City Reviewing Plans To Demolish 'Hemlock Tavern' For Lower Polk Development

City Reviewing Plans To Demolish 'Hemlock Tavern' For Lower Polk DevelopmentPhoto: Hemlock Tavern
Carrie Sisto
Published on December 06, 2017

This morning, the Planning Department is hosting its first public hearing regarding plans to demolish 1145 Polk St. to construct a new 54-unit, mixed use building in its place.

We reported in 2015 that the entire block—between Hemlock, Polk, and Sutter streets—was being sold to developers Dolman Property Group, which plans to turn it into apartments. 

Those plans were officially filed in early November, and include a 6-story building with 54 residential units and four ground-floor and basement retail spaces totaling 7,515 square feet. 

Rendering of proposed 1145 Polk St. | via SF Planning 

If approved, the plans would mark the end of Hemlock Tavern, although its current lease runs through 2021.

A representative of the developer, doing business 1145 Polk LLC, asked whether the bar could hang on to its liquor license and move back into its same location in the new building.
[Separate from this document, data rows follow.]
DFT results

Calculations on Zr₅MnSb₂ in #140 with MS-PBEl yield a net spin moment of 0.19 μ_B/atom. With HSE03, we obtain for a (11-20)-oriented film of PtFeO₂ (roughly 8 angstroms thick, using the ordered phase's crystallographic axes, outermost iron atoms replaced by chromium) a net spin moment of 0.39 μ_B/atom. With r²SCAN-L, we obtain for CrRu in #221 a net spin moment of 1.03 μ_B/atom. Calculations on VSnSSe₃ in #6 with r²SCAN+D3(BJ) yield a net spin moment of 0.17 μ_B/atom. With hybrid DFT (HSE06), we obtain for the SrLaCoH₆(110) surface in #216 (film 10.3 angstroms in thickness) a net spin moment of 0.22 μ_B/atom. Calculations on the (10-10) surface of Mn2Rh3Sb in P-3m1 (15.0 Å film) with hybrid DFT (HSE06) yield a net spin moment of 1.59 μ_B/atom. Calculations on the Co₂Pd₂Ni₃(010) surface in #44 (film 8.8 angstroms in thickness) with DFT (r2SCAN) yield a net spin moment of 1.02 μ_B/atom. With HISS, we obtain for the (110) surface of TiVO4 in Pmma (6.6 Å film) a net spin moment of 0.17 μ_B/atom. With hybrid DFT (HSE06), we obtain for the (101) surface of FeAuZn in P4/nmm (11.3 Å film) a net spin moment of 0.99 μ_B/atom. Calculations on a (10-11)-oriented film of FeSn (approximately 8 Å thick, with Pb on the outermost Sn sites) with DFT (LDA) yield a net spin moment of 0.96 μ_B/atom. With DFT-PBEsol, we obtain for the (010) surface of FeCr2Se4 in C2/m (7.2 Å film) a net spin moment of 0.86 μ_B/atom. Calculations on Mn₇P₄ in #187 with BEEF-vdW yield a net spin moment of 1.41 μ_B/atom. Calculations on a two-dimensional crystal of Hf₃VS₄Se₄ in #6 (1 monolayer) with DFT (r2SCAN) yield a net spin moment of 0.09 μ_B/atom. With rVV10+SOC, we obtain for CoPt2Ni in P4/mmm a net spin moment of 0.76 μ_B/atom. With DFT (r2SCAN), we obtain for the Ta₅Nb₂Co₆(10-11) surface in #166 (film 4.2 angstroms in thickness) a net spin moment of 0.47 μ_B/atom. Calculations on the NaTmS₂O₈(010) surface in #11 (film 3.4 angstroms in thickness) with HISS yield a net spin moment of 0.17 μ_B/atom. With mBEEF, we obtain for CuRuBr6 in C2/m a net spin moment of 0.25 μ_B/atom. With DFT-PBEsol, we obtain for Mn₃FeCoPd₂Ni in #12 a net spin moment of 2.17 μ_B/atom. Calculations on Zr₃TiFe₄H₄ in #42 with DFT-PBEsol yield a net spin moment of 0.30 μ_B/atom. With hybrid DFT (HSE06), we obtain for the Hf₂Co₄Ga₃(010) surface in #12 (film 8.6 angstroms in thickness) a net spin moment of 0.49 μ_B/atom. Calculations on half-Heusler TmNiSb with DFT-PBEsol yield a net spin moment of 0.57 μ_B/atom. With r²SCAN+rVV10, we obtain for NaCrF₆ in #225 a net spin moment of 0.12 μ_B/atom. With DFT (LDA), we obtain for a two-dimensional crystal of Zr₂VTe₆ in #12 (2-layer-thick film) a net spin moment of 0.16 μ_B/atom. With DFT (r2SCAN), we obtain for the Pt₅Ni(10-10) surface in #189 (film 12.2 angstroms in thickness) a net spin moment of 0.50 μ_B/atom. Calculations on a (110)-oriented film of PdNi₄ (around 9 Å thick, {100} surface in the parent cubic setting) with DFT-PBEsol yield a net spin moment of 0.63 μ_B/atom. Calculations on the VGaO₃(010) surface in #63 (film 6.0 angstroms in thickness) with DFT (r2SCAN) (remark: not the ground state) yield a net spin moment of 0.40 μ_B/atom. Calculations on the Fe₅NiAl₆(010) surface in #65 (film 6.0 angstroms in thickness) with DFT-PBEsol yield a net spin moment of 0.68 μ_B/atom. With hybrid DFT (HSE06), we obtain for ErSeO3Cl in Pnma a net spin moment of 0.50 μ_B/atom. With DFT-PBEsol, we obtain for Fe2Ir3 in R-3m a net spin moment of 0.94 μ_B/atom. Calculations on the (100) surface of Np2Pt2In in P4/mbm (11.4 Å film) with DFT (LDA) yield a net spin moment of 1.49 μ_B/atom. Calculations on Ti₂Fe₃Pt₄ in #12 with DFT-PBEsol yield a net spin moment of 0.83 μ_B/atom. Calculations on the orthorhombic perovskite ScCrO₃(001) surface (film 5.0 angstroms in thickness) with DFT-PBEsol (remark: not the ground state) yield a net spin moment of 0.60 μ_B/atom.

Simulation summary

crystal; symmetry; system; method; remark; result
Ca3InAs2N; Immm, no. 71; holes; r2SCAN+SOC; The undoped crystal's own electrons and holes change the coefficient by 10 μV/K or more up to 10¹⁹ per cm³ at 300 K, up to 10²⁰ at 600 K and up to 10²⁰ at 900 K, and the second set's often at heavier doping and lower temperature too. Those values, of which some even have their sign reversed, hang on the gap, and on giving electrons and holes the same relaxation time. r2SCAN usually makes a gap too narrow. HSE06 gives these bands a gap of 0.02 eV; "thermopower S with 1e+18 carriers/cm³ at 600 K -90 μV/K; thermopower S with 1e+19 carriers/cm³ at 600 K -46 μV/K; thermopower S with 1e+20 carriers/cm³ at 600 K 153 μV/K; thermopower S with 1e+21 carriers/cm³ at 600 K 83 μV/K"
ordered CdTe0.5S0.5; P-4m2, no. 115; electron carriers; r2SCAN+SOC; -; "thermopower S with 1e+18 carriers/cm³ at 600 K -315 μV/K; thermopower S with 1e+19 carriers/cm³ at 600 K -142 μV/K; thermopower S with 1e+20 carriers/cm³ at 600 K -48 μV/K"
LaSbF8; P21/m; holes; r2SCAN+SOC; The holes are so heavy that they may hop rather than move in bands, which the calculation assumes; "thermopower S with 1e+18 carriers/cm³ at 600 K 833 μV/K; thermopower S with 1e+19 carriers/cm³ at 600 K 634 μV/K; thermopower S with 1e+20 carriers/cm³ at 600 K 436 μV/K; thermopower S with 1e+21 carriers/cm³ at 600 K 235 μV/K"
BiAlTeO6; P312, no. 149; electron carriers; HSE06+SOC; -; "thermopower S with 1e+18 carriers/cm³ at 600 K -564 μV/K; thermopower S with 1e+19 carriers/cm³ at 600 K -368 μV/K; thermopower S with 1e+20 carriers/cm³ at 600 K -192 μV/K; thermopower S with 1e+21 carriers/cm³ at 600 K -72 μV/K"
Ba3SrSb2O9; P-1, no. 2; holes; r2SCAN+SOC; The holes are so heavy that they may hop rather than move in bands, which the calculation assumes; "thermopower S with 1e+18 carriers/cm³ at 600 K 788 μV/K; thermopower S with 1e+19 carriers/cm³ at 600 K 589 μV/K; thermopower S with 1e+20 carriers/cm³ at 600 K 391 μV/K; thermopower S with 1e+21 carriers/cm³ at 600 K 193 μV/K"
Ca2Al2O5; Ima2; electrons; r2SCAN+SOC; -; "thermopower S with 1e+18 carriers/cm³ at 600 K -492 μV/K; thermopower S with 1e+19 carriers/cm³ at 600 K -297 μV/K; thermopower S with 1e+20 carriers/cm³ at 600 K -124 μV/K"
ilmenite AgSbO3; R-3; holes; r2SCAN+SOC; The undoped crystal's own electrons and holes change the coefficient by 10 μV/K or more up to 10¹⁹ per cm³ at 600 K and up to 10²⁰ at 900 K, and the second set's often at heavier doping and lower temperature too. Those values, of which some even have their sign reversed, hang on the gap, and on giving electrons and holes the same relaxation time. r2SCAN usually makes a gap too narrow. HSE06 gives these bands a gap of 1.79 eV; "thermopower S with 1e+18 carriers/cm³ at 600 K 71 μV/K; thermopower S with 1e+19 carriers/cm³ at 600 K 605 μV/K; thermopower S with 1e+20 carriers/cm³ at 600 K 425 μV/K; thermopower S with 1e+21 carriers/cm³ at 600 K 226 μV/K"
Na3AlAs2; Ibam, no. 72; holes; HSE06+SOC; -; "thermopower S with 1e+18 carriers/cm³ at 600 K 730 μV/K; thermopower S with 1e+19 carriers/cm³ at 600 K 531 μV/K; thermopower S with 1e+20 carriers/cm³ at 600 K 334 μV/K; thermopower S with 1e+21 carriers/cm³ at 600 K 145 μV/K"
AgBS2; R3c, no. 161; holes; HSE06+SOC; -; "thermopower S with 1e+18 carriers/cm³ at 600 K 683 μV/K; thermopower S with 1e+19 carriers/cm³ at 600 K 485 μV/K; thermopower S with 1e+20 carriers/cm³ at 600 K 287 μV/K; thermopower S with 1e+21 carriers/cm³ at 600 K 101 μV/K"
ZnSc2Se4; Fd-3m, no. 227; holes; r2SCAN+SOC; The undoped crystal's own electrons and holes change the coefficient by 10 μV/K or more up to 10¹⁸ per cm³ at 600 K and up to 10¹⁹ at 900 K, and the second set's often at heavier doping and lower temperature too. Those values, of which some even have their sign reversed, hang on the gap, and on giving electrons and holes the same relaxation time. r2SCAN usually makes a gap too narrow. HSE06 gives these bands a gap of 0.85 eV; "thermopower S with 1e+18 carriers/cm³ at 600 K 206 μV/K; thermopower S with 1e+19 carriers/cm³ at 600 K 362 μV/K; thermopower S with 1e+20 carriers/cm³ at 600 K 185 μV/K; thermopower S with 1e+21 carriers/cm³ at 600 K 67 μV/K"
BaAgAuSiTe4; C2, no. 5; electron carriers; r2SCAN+SOC; The undoped crystal's own electrons and holes change the coefficient by 10 μV/K or more up to 10¹⁸ per cm³ at 300 K, up to 10¹⁹ at 600 K and up to 10²⁰ at 900 K, and the second set's often at heavier doping and lower temperature too. Those values, of which some even have their sign reversed, hang on the gap, and on giving electrons and holes the same relaxation time. r2SCAN usually makes a gap too narrow. HSE06 gives these bands a gap of 0.44 eV; "thermopower S with 1e+18 carriers/cm³ at 600 K -26 μV/K; thermopower S with 1e+19 carriers/cm³ at 600 K -233 μV/K; thermopower S with 1e+20 carriers/cm³ at 600 K -140 μV/K; thermopower S with 1e+21 carriers/cm³ at 600 K -55 μV/K"
Tl2TeCl6; Fm-3m; electrons; r2SCAN+SOC; -; "thermopower S with 1e+18 carriers/cm³ at 600 K -657 μV/K; thermopower S with 1e+19 carriers/cm³ at 600 K -459 μV/K; thermopower S with 1e+20 carriers/cm³ at 600 K -266 μV/K; thermopower S with 1e+21 carriers/cm³ at 600 K -95 μV/K"
GaPO4 (gallium orthophosphate); C222_1, no. 20; holes; HSE06+SOC; The holes are so heavy that they may hop rather than move in bands, which the calculation assumes; "thermopower S with 1e+18 carriers/cm³ at 600 K 841 μV/K; thermopower S with 1e+19 carriers/cm³ at 600 K 642 μV/K; thermopower S with 1e+20 carriers/cm³ at 600 K 444 μV/K; thermopower S with 1e+21 carriers/cm³ at 600 K 246 μV/K"
La2Ti3O9; P-1, no. 2; holes; r2SCAN+SOC; -; "thermopower S with 1e+18 carriers/cm³ at 600 K 762 μV/K; thermopower S with 1e+19 carriers/cm³ at 600 K 563 μV/K; thermopower S with 1e+20 carriers/cm³ at 600 K 365 μV/K; thermopower S with 1e+21 carriers/cm³ at 600 K 171 μV/K"
Cu2GaBSe4; I-4, no. 82; electron carriers; r2SCAN+SOC; -; "thermopower S with 1e+18 carriers/cm³ at 600 K -355 μV/K; thermopower S with 1e+19 carriers/cm³ at 600 K -185 μV/K; thermopower S with 1e+20 carriers/cm³ at 600 K -112 μV/K"
Bi3In5S12; C2/m, no. 12; electron carriers; HSE06+SOC; -; "thermopower S with 1e+18 carriers/cm³ at 600 K -620 μV/K; thermopower S with 1e+19 carriers/cm³ at 600 K -422 μV/K; thermopower S with 1e+20 carriers/cm³ at 600 K -226 μV/K; thermopower S with 1e+21 carriers/cm³ at 600 K -66 μV/K"
MgSiF6; R-3; holes; HSE06+SOC; The holes are so heavy that they may hop rather than move in bands, which the calculation assumes; "thermopower S with 1e+18 carriers/cm³ at 600 K 912 μV/K; thermopower S with 1e+19 carriers/cm³ at 600 K 713 μV/K; thermopower S with 1e+20 carriers/cm³ at 600 K 515 μV/K; thermopower S with 1e+21 carriers/cm³ at 600 K 316 μV/K"
zinc-blende GaN; F-43m; holes; HSE06+SOC; -; "thermopower S with 1e+18 carriers/cm³ at 600 K 714 μV/K; thermopower S with 1e+19 carriers/cm³ at 600 K 516 μV/K; thermopower S with 1e+20 carriers/cm³ at 600 K 320 μV/K; thermopower S with 1e+21 carriers/cm³ at 600 K 139 μV/K"
InSe (indium monoselenide); I4/mmm, no. 139; electron carriers; r2SCAN+SOC; The undoped crystal's own electrons and holes change the coefficient by 10 μV/K or more up to 10²⁰ per cm³ at 300 K, up to 10²⁰ at 600 K and up to 10²⁰ at 900 K, and the second set's often at heavier doping and lower temperature too. Those values hang on the overlap, and on giving electrons and holes the same relaxation time. r2SCAN can close a real gap. HSE06 gives these bands a gap of 0.13 eV; "thermopower S with 1e+18 carriers/cm³ at 600 K -21 μV/K; thermopower S with 1e+19 carriers/cm³ at 600 K -28 μV/K; thermopower S with 1e+20 carriers/cm³ at 600 K -81 μV/K; thermopower S with 1e+21 carriers/cm³ at 600 K -41 μV/K"
GeSb2Se4; R-3m, no. 166; electron carriers; r2SCAN+SOC; The undoped crystal's own electrons and holes change the coefficient by 10 μV/K or more up to 10¹⁹ per cm³ at 600 K and up to 10¹⁹ at 900 K, and the second set's often at heavier doping and lower temperature too. Those values, of which some even have their sign reversed, hang on the gap, and on giving electrons and holes the same relaxation time. r2SCAN usually makes a gap too narrow. HSE06 gives these bands a gap of 0.30 eV; "thermopower S with 1e+18 carriers/cm³ at 600 K -100 μV/K; thermopower S with 1e+19 carriers/cm³ at 600 K -228 μV/K; thermopower S with 1e+20 carriers/cm³ at 600 K -123 μV/K"
rhombohedral BaBiO3; R-3; electrons; r2SCAN+SOC; The undoped crystal's own electrons and holes change the coefficient by 10 μV/K or more up to 10¹⁸ per cm³ at 300 K, up to 10¹⁹ at 600 K and up to 10²⁰ at 900 K, and the second set's often at heavier doping and lower temperature too. Those values hang on the gap, and on giving electrons and holes the same relaxation time. r2SCAN usually makes a gap too narrow. HSE06 gives these bands a gap of 0.67 eV; "thermopower S with 1e+18 carriers/cm³ at 600 K -103 μV/K; thermopower S with 1e+19 carriers/cm³ at 600 K -202 μV/K; thermopower S with 1e+20 carriers/cm³ at 600 K -144 μV/K; thermopower S with 1e+21 carriers/cm³ at 600 K -47 μV/K"
MgBeSe2; Cm; holes; HSE06+SOC; -; "thermopower S with 1e+18 carriers/cm³ at 600 K 612 μV/K; thermopower S with 1e+19 carriers/cm³ at 600 K 416 μV/K; thermopower S with 1e+20 carriers/cm³ at 600 K 233 μV/K; thermopower S with 1e+21 carriers/cm³ at 600 K 100 μV/K"
BaYCuTeSe2; Cmcm, no. 63; electron carriers; HSE06+SOC; -; "thermopower S with 1e+18 carriers/cm³ at 600 K -522 μV/K; thermopower S with 1e+19 carriers/cm³ at 600 K -326 μV/K; thermopower S with 1e+20 carriers/cm³ at 600 K -145 μV/K"
beta-GeS2; P21/c; electrons; r2SCAN+SOC; -; "thermopower S with 1e+18 carriers/cm³ at 600 K -614 μV/K; thermopower S with 1e+19 carriers/cm³ at 600 K -415 μV/K; thermopower S with 1e+20 carriers/cm³ at 600 K -218 μV/K; thermopower S with 1e+21 carriers/cm³ at 600 K -47 μV/K"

formula; space group; system; theory; result
(1 0 0) titanium(III) oxyfluoride surface; P2_1/c; -; r²SCAN; surface energy γ 0.77 J/m^2
Sr2Ni9Ga; Cmmm; -; r²SCAN; formation energy of the most stable exchange antisite pair 0.00 eV
(01-15) Ge2Te3 surface; R-3m; -; r2SCAN+rVV10; surface energy γ 0.28 J/m^2
niobium chromium boride (Nb2CrB2); P4/mbm; -; r²SCAN; volume per atom 11.4 Å³ per atom
SrCu2GeS4; I-42m; -; the study of doping limits (r2SCAN, against HSE06's band edges); n-type dopability limit below the conduction-band minimum (CBM) 1.39 eV
magnesium cadmium zinc selenide (MgCdZn2Se4); I-4; -; r2SCAN+rVV10; "weighted surface energy γ̄ (Wulff shape) 0.55 J/m^2; area fraction of the dominant facet family in the Wulff shape 67 %; particle flatness (Wulff model) 1.01; elongation of the equilibrium crystal habit 1; sphericity of the Wulff shape 0.905; energy of formation of a 5 nm nanocrystal -0.836 eV atom⁻¹"
FeZn2 intermetallic; I4/mmm; -; r²SCAN; volume per atom 13.1 Å³ per atom
magnesium hafnium nitride (MgHf5N6); C2/m; dilute In impurity; r²SCAN; "enthalpy of dissolution per In atom 2.84 eV; heat of solution of indium at its solubility limit 2.84 eV; relaxation volume of the In solute 2.6 Å^3"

Calculated properties

r2SCAN+rVV10 gives cubic ScAl3(110) on a cubic CaO(100) substrate a closest atomic contact across the interface of 2.08 angstrom and an interface dipole of 2.27 eV.

r2SCAN+rVV10 gives R-3m PdCoO2(01-15) on Pnma GeS(100) a closest atomic contact across the interface of 1.96 angstrom and an interface dipole of 0.38 eV.

r2SCAN+rVV10 predicts that cubic SrHg(110) on a rhombohedral InF3(01-12) substrate has a closest atomic contact across the interface of 2.31 angstrom and an interface dipole of -1.40 eV.

r2SCAN+rVV10 predicts that tetragonal XeF2(101) on a tetragonal ZnGa2Se4(001) substrate has a closest atomic contact across the interface of 1.77 angstrom.

r2SCAN+rVV10 predicts that monoclinic Ta2Te3(20-1) on a cubic HfO2(110) substrate has a closest atomic contact across the interface of 2.91 angstrom and an interface dipole of -0.08 eV.

r2SCAN+rVV10 predicts that Fm-3m TaN(100) on Fm-3m BaS(100) has a closest atomic contact across the interface of 2.81 angstrom and an interface dipole of 0.90 eV.

r2SCAN+rVV10 predicts that P-3m1 Sb2Te(0001) on R-3c Ga2O3(0001) has a closest atomic contact across the interface of 2.73 angstrom and an interface dipole of -0.57 eV.

r2SCAN+rVV10 gives cubic YMg(110) on a trigonal Ge2Sb2Te5(0001) substrate a closest atomic contact across the interface of 2.62 angstrom and an interface dipole of -0.46 eV.

r2SCAN+rVV10 gives P63/mmc Hf(10-10) on P-1 HfZrO4(001) [baddeleyite (001)] a closest atomic contact across the interface of 2.05 angstrom and an interface dipole of 0.27 eV.

r2SCAN+rVV10 gives Im-3m W(110) on P63mc AlN(11-20) a closest atomic contact across the interface of 2.12 angstrom and an interface dipole of 1.21 eV.

r2SCAN+rVV10 gives Cmmm Nb5B6(010) on Fm-3m CaF2(111) a closest atomic contact across the interface of 2.27 angstrom and an interface dipole of 1.83 eV.

r2SCAN+rVV10 predicts that P4/mmm TiAlN2(001) [rock salt (100)] on R-3m Bi2Se3(0001) has a closest atomic contact across the interface of 2.79 angstrom and an interface dipole of -2.70 eV.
Simulation summary

Within RPBE, the point defect Sc_{Al} in cubic ScAl (space group Pm-3m) (remark: it's magnetic in only some functionals) is found to have a local magnetic moment of the Sc defect atom, positive when parallel to the cell's total moment of 0.00 μ_B.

DFT results

PBEsol ΔSCF on r²SCAN+rVV10 geometries predicts that a Cl atom (in Cl3HTa; bonded to Ta; Cl-Ta 2.25 Å) of the adsorbed product of the step O-TaCl4* + SiH4 → O-TaHCl3* + SiH3Cl (earlier: TaCl5 binds at O-H and loses Cl as HCl) on low-cristobalite SiO2 (101) facet terminated by single silanols at 4.9/nm² (θ = 0.61 nm⁻²) (remark: not checked against measurements; the product may have lower forms) has a core-level Cl 2p3/2 binding-energy shift (relative to Cl bonded to Ta in gaseous TaCl5, the mean over its unlike such atoms) of -0.31 eV.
Calculated properties

InSbSe3, neutral Se-on-Sb antisite defect (Se_Sb) in a sheet, 20-site supercell, all Δμ = 0 relative to the elemental phases by PBEsol → E_f 1.21 eV
NbMoN2 (P3m1), neutral O interstitial defect (O_i), supercell of 32 atoms by PBE → DOS near E_F (about ±0.4 eV) 0.337 states/eV per atom
Pb2Sc2Se5 (P-3m1), substitutional P impurity at the Se site (P_Se) (next to 3 Sc), site fraction 1/20 by rev-vdW-DF2 (remark: doubtful: the moment doesn't fit the electron count, so bands are partly filled on this k-mesh) → total spin magnetic moment of the cell 0.782 μB, highest spin magnetic moment among all atomic sites 0.208 μB
Ga2AlSb3 (Imm2), (100) surface, 6.5 Å thick film by PBEsol+D3(BJ) → work function 4.66 eV
ZrO2 (Pca21), (100) surface, 7.9 Å thick film by PBE → electron affinity (EA) 3.82 eV; vs measured: ZrO2 (phase not stated): electron affinity 2.4 eV
BiSeCl (Pnma), (001) surface, 11.2 Å thick film by PBE+D4 → calculated band gap 1.71 eV
TaTiPN (I-4m2) by r2SCAN+rVV10 → DOS near E_F (about ±0.4 eV) 0.606 states/eV per atom
SiGeO4 (I41md) by LDA → formation energy -2.61 eV atom⁻¹
Sr2TiNbO6 (I4/m), neutral O vacancy (6-fold site), 30-atom cell, from the pure elements by MACE-MPA-0 (machine-learned potential) → E_f 5.96 eV
MoSeTe (P-3m1) by r2SCAN+D3(BJ) → cell length a 3.418 angstrom, c 13.56 angstrom, crystallographic density D_x 7.323 g/cm³, ⟨d_NN⟩ 2.598 angstrom, average layer spacing d_avg 6.782 angstrom
WSeTe, substitutional As impurity at the Te site (As_Te) in a sheet, site fraction 1/12 by PBE → calculated largest gap near E_F 1.299 eV, calculated HOMO-LUMO gap 0.000 eV
MgZn4O5 (R3m), neutral Zn vacancy (site 2 of 4), 30-atom cell by LDA (remark: doubtful: the moment doesn't fit the electron count, so bands are partly filled on this k-mesh) → total spin magnetic moment of the cell 1.89 μB, highest spin magnetic moment among all atomic sites 0.378 μB
Hf2Au (I4/mmm), (110) surface, 4.5 Å film by PBE → work function 3.94 eV
Si3GeC4 (P-43m) by r2SCAN+D3(BJ) → average volume per atom 10.7 Å3/atom
B20 NiSi by r2SCAN+rVV10 (remark: doubtful: it includes the strain energy of another functional's geometry) → formation energy -0.39 eV atom⁻¹; vs measured: NiSi (Pnma): formation enthalpy -86.3 kJ/mol
Sn3Se3S2O, 2D slab by PBEsol → ΔE_mix vs. isostructural 2D Sn3Se4S2 and 2D Sn3S2O4 45.87 meV/atom
Ga2AlInO6 (R3) by PBEsol → average volume per atom 10.2 Å3/atom
In6N5P (P3m1), substitutional Sn impurity at the In site (Sn_In) (site 6 of 6), 5.56% Sn substitution by PBEsol → DOS near E_F (about ±0.4 eV) 0.095 states/eV per atom
LaAgAl3 (I4mm), substitutional Si impurity at the Al site (Si_Al) (5-fold site), site fraction 1/27 by r²SCAN (remark: doubtful) → substitution energy -0.12 eV
In2GaNSb2 (I-4m2), (100) surface, 6.1 Å film by PBE+D3 (remark: doubtful: the cell's symmetry or starting geometry may have kept it from a lower structure) → work function 4.31 eV
Na3LiAl4O8 (C2) by PBEsol → crystallographic density D_x 2.664 g/cm³, ⟨d_NN⟩ 1.869 angstrom, cell length a 7.613 angstrom, unit-cell edge length b 7.393 angstrom, c 6.907 angstrom, interaxial angle β in the conventional cell 90.02 degrees
Cd8S5Se3 (P3m1), substitutional Br impurity at the S site (Br_S) (site 3 of 5), site fraction 1/15 by r²SCAN → cell length a 4.248 angstrom, c 27.74 angstrom, average distance from the impurity site to the 4 nearest atoms 2.894 angstrom, relative change in volume per atom 1.724 %
TiTaCo6 (P4/mmm), Hf substituting for Ta, 1 in 4 by LDA → DOS near E_F (about ±0.4 eV) 1.222 states/eV per atom
Nb3Ir (Pm-3n), neutral C interstitial, 32-atom cell, Nb-rich by PBEsol → E_f 1.82 eV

Because the building will be voluntarily demolished, any new business would need a new conditional use permit, Planning responded.

The property is in the Lower Polk Street Alcohol Restricted Use District, which disallows the issuance of new alcohol permits; whenever a bar or restaurant has stopped using its license for a year or more, it is considered abandoned. 

The Lower Polk Alcohol Restricted Use District | Image: SF Planning

“To prevent abandonment of the bar, it must relocate in the same location without an increase to the amount of square footage used for the sale of alcoholic beverages, in less than one year,” according to the zoning administrator.

The proposed development is expected to take at least 18 months to construct, according to documents filed with Planning. These requirements would not apply if the music venue and bar were a bona fide eating place that served meals during typical business hours.

Today's meeting will focus on the development’s application for an exemption from the typical size requirements for its rear yard, an effort to comply with guidance it received by the Planning Department.

In comments provided to the project’s initial planning application, Planning asked developers to have the maximum amount of store frontage available on all three sides of the building to maximize retail access. 

“If the standard 25 percent rear yard were to be designed at the north or south end of the project, then urban street frontage would not be accomplished on all frontages, as the Planning Department requested,” said David Sternberg, an architect who's acting as the agent and representative of the owner, Pacific Realty Exchange.

According to documents filed with Planning, the building will also have a 5,465-square-foot roof terrace for all residents. It would also include a 16-foot tall elevator penthouse and two 10-foot-tall stair penthouses on the roof, with the tallest point 80 feet above street level.

Hemlock Tavern isn't the only tenant that may lose its current home. Café Zitouna, Skylight Grocery & Produce, Sudachi Sushi Bar and The Natural Mattress Store also call the block home, as does Masjid Al-Tawheed, a Sunni mosque run by the Yemeni Association of San Francisco.

The Sutter Street side of the block. | Photo: Nuala Sawyer/Hoodline

The project was found to be exempt from California’s state environmental review process in October, but would still need a demolition permit and a building permit if it receives the rear yard variance it is seeking.